Eid al-Fitr, or “Festival of Breaking the Fast” is happening tomorrow. There are more than one billion Muslims around the world will celebrate Eid al-Fitr this week. The celebrations mark when Muslim communities come together to celebrate the end of holy month of Ramadan.
The eid celebrates the conclusion of 29, or 30 days of dawn-to-sunset fasting. The day of Eid falls on the first day of the month of Shawwal.
The date for the start of any lunar-based-month variels based on the new moon is sighted by local religious authorities. Therefore, the exact day of celebration varies bases on locality.
What happens during the Eid
Eid in Arabic means party. Family and friends gather to show their gratitude to Allah while celebrating the completion of the holy month. Eid al-Fitr doesn’t have any historical links, instead, the celebrations focus on the community and family. The spirit of generosity is encouraged. During this day, Mulsim give Zakat al-Fitr, or money, to the poor.
How the Eid al-Fitr is celebrated
During the day, Muslims gather in large open or closed spaces, or mosques for special prayers, called Salat al-Fitr. The salat is usually followed with a small breakfast, first meal in daytime after a month.
There are certain activities that take place during the day, in which all of them relates to celebrating the day. One of the common activities is henna tatoo.
About a year ago, Erin Luhmann filed a story for us about a henna tatoo that she observed with one of her friends in Minnesota. Here is the story of her experience in one of the tatoo parlors in the Midwest.
Henna Tatoo during the Eid
At Suuqa Karmel, a vibrant Somali mall located in Minneapolis, I trailed in the shadow of a Somali friend who knew how to navigate the crowded hallways.
The first henna parlor we poked our heads into was filled with female clients, waiting to get henna tattoos for upcoming Eid al-Fitr celebration and other special occasions. So we migrated to another parlor, where we found an open sofa.
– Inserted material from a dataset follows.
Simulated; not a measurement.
{"material": "amorphous Ge₂₈Si₈Te₆₄", "family": "selector and phase-change alloys", "design": {"base": "Te", "second": "Ge", "second_percent": 28, "third": "Si", "third_percent": 8, "fourth": null, "fourth_percent": 0}, "nominal_atomic_percent": {"Ge": 28.0, "Si": 8.0, "Te": 64.0}, "method": "One cell of this glass, which learned potentials quenched from the melt and DFT then relaxed. One cell's values scatter about the glass's. The melts were cooled under a load, which was chosen to bring six trial glasses near their measured densities. So fast a quench leaves more disorder than a real glass has, and the composition may really crystallise or unmix. VASP then calculated the cells in r²SCAN+rVV10 at one k-point, without spin. A cell counts as relaxed if no force is over 0.15 eV/Å. A learned potential proposes how the ions follow a strain or a field, and directions in which it slides are pinned. That can leave one cell's modulus a fifth too high. The moduli are Voigt's averages, an upper bound. Neighbours are counted within 0.4 Å of the sum of their covalent radii but not across four-membered rings, and their means are over the atoms. The mean bond length averages each kind of bond's median. The formation energy is from the elements' crystals and molecules, whose runs had their own cutoff and k-meshes, with no correction. The electrons' responses are plain r²SCAN's. The spectrum is of independent electrons on a finer mesh, with the empty bands raised by HSE06's shift. Tauc's line is fitted where α is 100,000 to 400,000 per cm. The index is at 1550 nm, from that spectrum alone. The index leaves out the defects' absorption, below the Tauc gap or under 0.25 eV in r²SCAN. A nearly gapless cell's index can be a fifth from the others'.", "check_against_measurements": {"summary": "Against measurements on chalcogenide films and glasses, this method's mean error, and its root-mean-square error in a change, were: density 3% low and 4% (32 cases, and 1 with no value); Young's modulus 14% low and 20% (32 cases); index 7% high and 11% (18 cases); dielectric constant κ 4% high and 24% (8 cases, and 2 with no value); Tauc gap 22% low and 29% (27 cases). Over amorphous materials of all sorts, they were 1% high and 2% for 50 bond lengths, and 1% high and 13% for 53 coordination numbers. Between like materials the Tauc gap did no better than predicting no change. There were too few cases to judge dielectric constant κ. No formation energy or thermal conductivity was compared.", "properties": {"density": {"bar": "met", "least_change_taken_as_resolved": "10%"}, "Young's modulus": {"bar": "missed, with an error in a change of 20%, against a bar of 13% and 44% for predicting no change", "least_change_taken_as_resolved": "22%"}, "refractive index": {"bar": "missed, with an error in a change of 11%, against a bar of 3.5% and 22% for predicting no change", "least_change_taken_as_resolved": "13%"}, "mean bond length": {"bar": "missed, with an error in a change of 2.7% among films, against a bar of 2% and 22% for predicting no change", "least_change_taken_as_resolved": "4%"}, "mean coordination number": {"bar": "missed, with an error in a change of 13% (15% among films), against a bar of 10% and 69% for predicting no change", "least_change_taken_as_resolved": "17%"}}, "failed": {"Tauc gap, between like materials": "an error in a change of 29%, against a bar of 9% and 24% for predicting no change"}}, "atoms_in_the_cell": {"Ge": 28, "Si": 8, "Te": 64}, "density_g_per_cm3": 5.102, "youngs_modulus_gpa": 21.458, "mean_coordination": 2.72, "mean_bond_length_angstrom": 2.624, "formation_energy_ev_per_atom": 0.048, "bulk_modulus_gpa": 17.202, "shear_modulus_gpa": 8.304, "failures": [], "structure_from_the_learned_potential": {"cubic_cell_side_angstrom": 14.992, "positions_angstrom": {"Ge": [[6.117, 3.916, 6.109], [9.892, 7.65, 12.42], [10.08, 9.261, 14.368], [10.018, 0.682, 6.779], [7.516, 12.709, 6.641], [2.896, 4.965, 4.056], [12.764, 7.808, 5.354], [13.619, 10.138, 8.183], [1.822, 7.95, 0.419], [0.772, 4.31, 13.281], [6.335, 5.439, 2.527], [0.336, 11.979, 11.148], [3.785, 7.574, 10.059], [11.702, 8.693, 8.767], [8.748, 5.767, 9.601], [5.013, 1.96, 2.777], [7.998, 12.369, 0.255], [10.292, 3.456, 12.355], [1.184, 9.581, 11.456], [5.01, 14.652, 8.812], [12.054, 14.512, 3.814], [0.853, 11.823, 0.107], [11.119, 4.138, 6.194], [9.802, 5.966, 1.451], [13.906, 3.34, 1.839], [4.071, 11.151, 8.432], [4.125, 13.385, 1.771], [8.011, 4.03, 13.008]], "Si": [[1.77, 13.718, 10.289], [8.655, 0.33, 13.354], [2.81, 1.621, 10.863], [10.319, 12.785, 0.705], [0.72, 14.674, 2.849], [8.001, 8.089, 9.562], [11.944, 3.958, 14.026], [4.877, 10.706, 4.638]], "Te": [[14.075, 6.475, 3.531], [4.663, 6.401, 12.388], [9.96, 1.11, 11.332], [12.009, 8.979, 11.266], [3.472, 11.72, 14.869], [2.22, 8.271, 3.021], [3.615, 2.453, 5.029], [11.546, 11.405, 14.003], [11.701, 2.185, 8.031], [0.221, 12.209, 2.621], [6.843, 4.37, 10.71], [12.569, 6.4, 7.569], [2.951, 2.852, 13.067], [4.382, 4.092, 1.31], [6.14, 14.877, 5.994], [10.066, 13.077, 7.184], [3.837, 14.343, 11.62], [11.129, 5.02, 10.479], [8.681, 5.186, 7.042], [10.549, 8.643, 4.154], [3.821, 10.287, 10.912], [6.896, 1.994, 14.179], [3.378, 9.66, 6.394], [13.385, 12.441, 9.406], [5.176, 6.203, 4.879], [13.887, 2.463, 13.492], [7.75, 13.058, 12.733], [11.666, 7.822, 1.155], [6.564, 11.785, 8.887], [13.604, 13.86, 5.808], [0.506, 0.897, 10.075], [5.886, 7.56, 8.348], [0.729, 4.126, 7.6], [2.099, 6.171, 6.437], [3.735, 12.954, 4.332], [14.77, 13.413, 13.322], [14.758, 9.447, 14.767], [11.054, 3.616, 1.406], [9.385, 9.287, 7.781], [10.891, 12.279, 3.096], [0.984, 5.448, 0.628], [10.172, 1.294, 4.234], [4.044, 8.47, 14.089], [2.638, 13.324, 7.91], [7.822, 9.801, 0.645], [12.529, 6.397, 13.72], [2.099, 4.64, 9.95], [14.323, 3.839, 4.464], [13.734, 10.226, 5.576], [0.731, 8.813, 8.92], [7.709, 1.414, 7.749], [7.751, 9.245, 11.714], [7.374, 10.896, 4.792], [7.804, 6.088, 14.678], [7.42, 3.239, 3.787], [9.1, 6.251, 3.966], [2.563, 0.507, 1.342], [6.624, 14.135, 1.655], [0.213, 6.06, 11.449], [10.4, 0.238, 0.251], [4.204, 2.299, 8.899], [13.553, 0.545, 1.797], [0.749, 0.664, 5.202], [4.841, 9.216, 2.623]]}}, "structure_relaxed_by_dft": {"cubic_cell_side_angstrom": 15.026, "positions_angstrom": {"Ge": [[6.3, 4.055, 6.721], [10.065, 7.581, 12.429], [10.074, 9.311, 14.377], [10.019, 0.62, 6.753], [7.534, 12.693, 6.687], [2.77, 4.896, 4.12], [12.714, 7.905, 5.247], [13.816, 10.167, 8.19], [1.88, 7.925, 0.395], [0.701, 4.358, 13.335], [6.4, 5.049, 3.107], [0.385, 11.937, 11.267], [4.013, 7.629, 10.136], [11.886, 8.741, 8.778], [8.845, 5.802, 9.443], [4.898, 1.881, 2.871], [7.99, 12.482, 0.166], [10.369, 3.521, 12.261], [1.316, 9.555, 11.573], [5.021, 14.629, 9.094], [12.111, 14.667, 3.775], [0.87, 11.827, 0.2], [11.148, 3.799, 5.707], [9.633, 6.09, 1.157], [13.637, 3.486, 1.928], [4.172, 11.192, 8.52], [4.16, 13.4, 1.811], [8.07, 4.093, 12.855]], "Si": [[1.781, 13.7, 10.44], [8.734, 0.399, 13.218], [2.773, 1.63, 11.036], [10.326, 12.884, 0.599], [0.714, 14.754, 2.913], [8.19, 8.143, 9.485], [11.928, 3.986, 14.05], [4.88, 10.663, 4.712]], "Te": [[13.874, 6.342, 3.452], [4.921, 6.363, 12.406], [10.037, 1.169, 11.203], [12.25, 8.885, 11.291], [3.502, 11.6, 0.03], [2.217, 8.334, 3.0], [3.38, 2.353, 5.088], [11.539, 11.447, 13.953], [11.849, 2.131, 7.76], [0.114, 12.294, 2.681], [6.907, 4.384, 10.541], [12.565, 6.506, 7.455], [2.88, 2.902, 13.204], [4.748, 4.169, 1.343], [6.1, 14.874, 6.132], [10.126, 13.046, 7.044], [3.821, 14.401, 11.813], [11.204, 5.057, 10.363], [8.719, 5.33, 6.865], [10.649, 8.914, 3.942], [3.969, 10.332, 10.991], [7.02, 2.069, 14.108], [3.397, 9.676, 6.524], [13.544, 12.441, 9.465], [5.013, 6.045, 5.117], [13.901, 2.466, 13.628], [7.759, 13.18, 12.662], [11.588, 7.964, 1.325], [6.698, 11.732, 8.966], [13.6, 13.886, 5.714], [0.486, 0.84, 10.233], [6.008, 7.669, 8.325], [0.645, 4.034, 7.695], [1.596, 6.175, 6.285], [3.717, 12.902, 4.37], [14.88, 13.426, 13.416], [14.838, 9.451, 14.798], [10.834, 3.657, 1.373], [9.602, 9.404, 7.729], [10.844, 12.492, 3.03], [1.116, 5.435, 0.645], [10.173, 1.429, 4.208], [4.113, 8.407, 14.114], [2.691, 13.354, 8.059], [7.792, 9.938, 0.599], [12.594, 6.371, 13.858], [2.081, 4.653, 9.949], [13.953, 3.798, 4.619], [13.992, 10.18, 5.586], [0.854, 8.852, 9.01], [7.762, 1.33, 7.875], [7.972, 9.296, 11.64], [7.384, 10.836, 4.865], [7.649, 6.231, 14.332], [7.147, 2.871, 4.363], [8.346, 6.788, 3.304], [2.535, 0.444, 1.305], [6.643, 14.229, 1.652], [0.144, 6.042, 11.445], [10.497, 0.284, 0.05], [4.214, 2.234, 9.084], [13.6, 0.638, 1.798], [0.86, 0.669, 5.276], [4.882, 9.086, 2.762]]}}, "run_times": ["melt and quench on a learned NEP in LAMMPS, and an anneal on PET-MAD-S 1.6, 6 runs (100 atoms): 968 to 1,077 s each on 4 vCPUs (AMD EPYC).", "r²SCAN+rVV10 relaxation in VASP, 6 runs (100 atoms): 743 to 1,691 s each on 16 vCPUs (AMD EPYC).", "r²SCAN response to a field in VASP, 3 runs (100 atoms): 1,700 to 3,333 s each on 16 vCPUs (AMD EPYC, Intel Xeon).", "r²SCAN+rVV10 force constants in VASP, 3 runs (100 atoms): 490 to 1,037 s each on 16 vCPUs (AMD EPYC, Intel Xeon).", "r²SCAN+rVV10 elastic constants in VASP, 6 runs (100 atoms): 931 to 1,288 s each on 16 vCPUs (AMD EPYC, Intel Xeon).", "HSE06 levels in VASP, 4 runs (100 atoms): 154 to 281 s each on 16 vCPUs (AMD EPYC, Intel Xeon).", "r²SCAN optical spectrum in VASP, 4 runs (100 atoms): 545 to 1,308 s each on 16 vCPUs (AMD EPYC, Intel Xeon).", "r²SCAN response to a field in VASP, with no result: 4,428 s on 16 vCPUs (Intel Xeon)."]}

0.6592, 0.6709], ["O", 0.212, 0.7545, 0.6382], ["B", 0.0012, 0.7314, 0.9521], ["O", 0.6238, 0.8355, 0.7395], ["O", 0.9524, 0.0538, 0.6465], ["O", 0.631, 0.8067, 0.5965], ["O", 0.3168, 0.705, 0.673], ["O", 0.4359, 0.2374, 0.6447], ["O", 0.9714, 0.9933, 0.9632], ["O", 0.434, 0.1472, 0.7303], ["O", 0.2451, 0.4051, 0.6817], ["O", 0.7599, 0.6833, 0.5983], ["O", 0.4579, 0.8276, 0.7084], ["O", 0.476, 0.8823, 0.9335], ["O", 0.0764, 0.5461, 0.6657], ["B", 0.1432, 0.2147, 0.7263], ["B", 0.9493, 0.534, 0.6712], ["O", 0.2443, 0.5797, 0.8033], ["O", 0.8354, 0.4099, 0.6769], ["O", 0.8291, 0.3222, 0.8376], ["B", 0.2363, 0.4465, 0.7069], ["B", 0.7821, 0.8401, 0.8287], ["B", 0.1559, 0.2532, 0.8805], ["B", 0.4286, 0.6171, 0.9519], ["B", 0.3046, 0.4198, 0.6106], ["B", 0.8471, 0.1027, 0.7787], ["O", 0.9067, 0.9618, 0.8268], ["O", 0.7977, 0.9668, 0.7721], ["O", 0.296, 0.4405, 0.6368], ["O", 0.0046, 0.706, 0.9245], ["B", 0.1972, 0.6668, 0.6592], ["O", 0.5766, 0.0706, 0.7539], ["B", 0.4397, 0.4901, 0.757], ["B", 0.9373, 0.1662, 0.6527], ["B", 0.5555, 0.1684, 0.7394], ["O", 0.7319, 0.3488, 0.9643]]}, "definitions": "The barrier for holes is the channel's valence edge less the insulator's, and that for electrons is the insulator's conduction edge less the channel's. By our own rule, the glass's valence edge passes over one filled level for every 20 anions, which in oxides usually puts it 0.2 to 0.7 eV under the highest, and with nitrogen can put it further. Its conduction edge passes over up to as many empty levels that are spread over fewer than ten atoms.", "run_times": ["r²SCAN and HSE06 on the channel's crystal (4 atoms): 11 s on 16 vCPUs (Intel Xeon).", "melt, quench and vibrations of the glass with PET-MAD, 6 runs (130 atoms): 1,594 to 1,760 s each on 4 vCPUs (Intel Xeon).", "r²SCAN relaxation of the glass in the DFT code, 6 runs (130 atoms): 505 to 1,236 s each on 16 vCPUs (AMD EPYC, Intel Xeon).", "levels of the glass in the DFT code, once with HSE06 and twice with dielectric-dependent PBE0, 6 runs (130 atoms): 222 to 370 s each on 16 vCPUs (AMD EPYC, Intel Xeon).", "melt and quench of the insulator on the channel with PET-MAD, 10 runs (317 atoms): 855 to 2,147 s each on 16 vCPUs (AMD EPYC, Intel Xeon).", "r²SCAN relaxation of the stack in the DFT code, 10 runs (407 atoms): 371 to 999 s each on 16 vCPUs (AMD EPYC, Intel Xeon)."]}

Here, henna artist Mulki Muusa greeted us, and offered to induct me into a parallel beauty world where the tattoos are temporary, the artistic vision is impromptu, and the body art is largely displayed in non-public spaces.
Having little interest in getting a permanent tattoo, I felt I had found a compromise I could enjoy. So I extended my right hand and soaked in as much information about henna as I could, while Mussa jumped from me to every other customer that cycled through that afternoon.
Every woman I met in Mussas henna parlor expressed that they held a strong culturally affinity to henna. It’s a cosmetic tradition that some remember practicing in Somalia and Kenya, where some lived in refugee camps before migrating to the U.S.
The feel of henna paste drying up and cracking on the skin, combined with its earthy smell, and the camaraderie of sitting in the parlor struck up feelings of cultural pride and nostalgia among the women.
Considering the fact that more than 22,000 Somalis now live in Minnesota, local henna parlors have established themselves as vibrant social hubs. When Muslim holidays like Eid al-Fitr take place, there’s no rest for the henna artists.
My 14-year-old interpreter, Hodan Dalmar, coached me through the henna tattoo process, telling me to have more patience while it dried, then demonstrating how to peel the outer layer off once it had finished setting. Afterward, we grabbed a cup of sweet Somali tea and a deep fried pastry before heading home.
I left infatuated with the intricacy of each henna tattoo I’d photographed and appreciative of the access that this artistic expression granted me into another culture.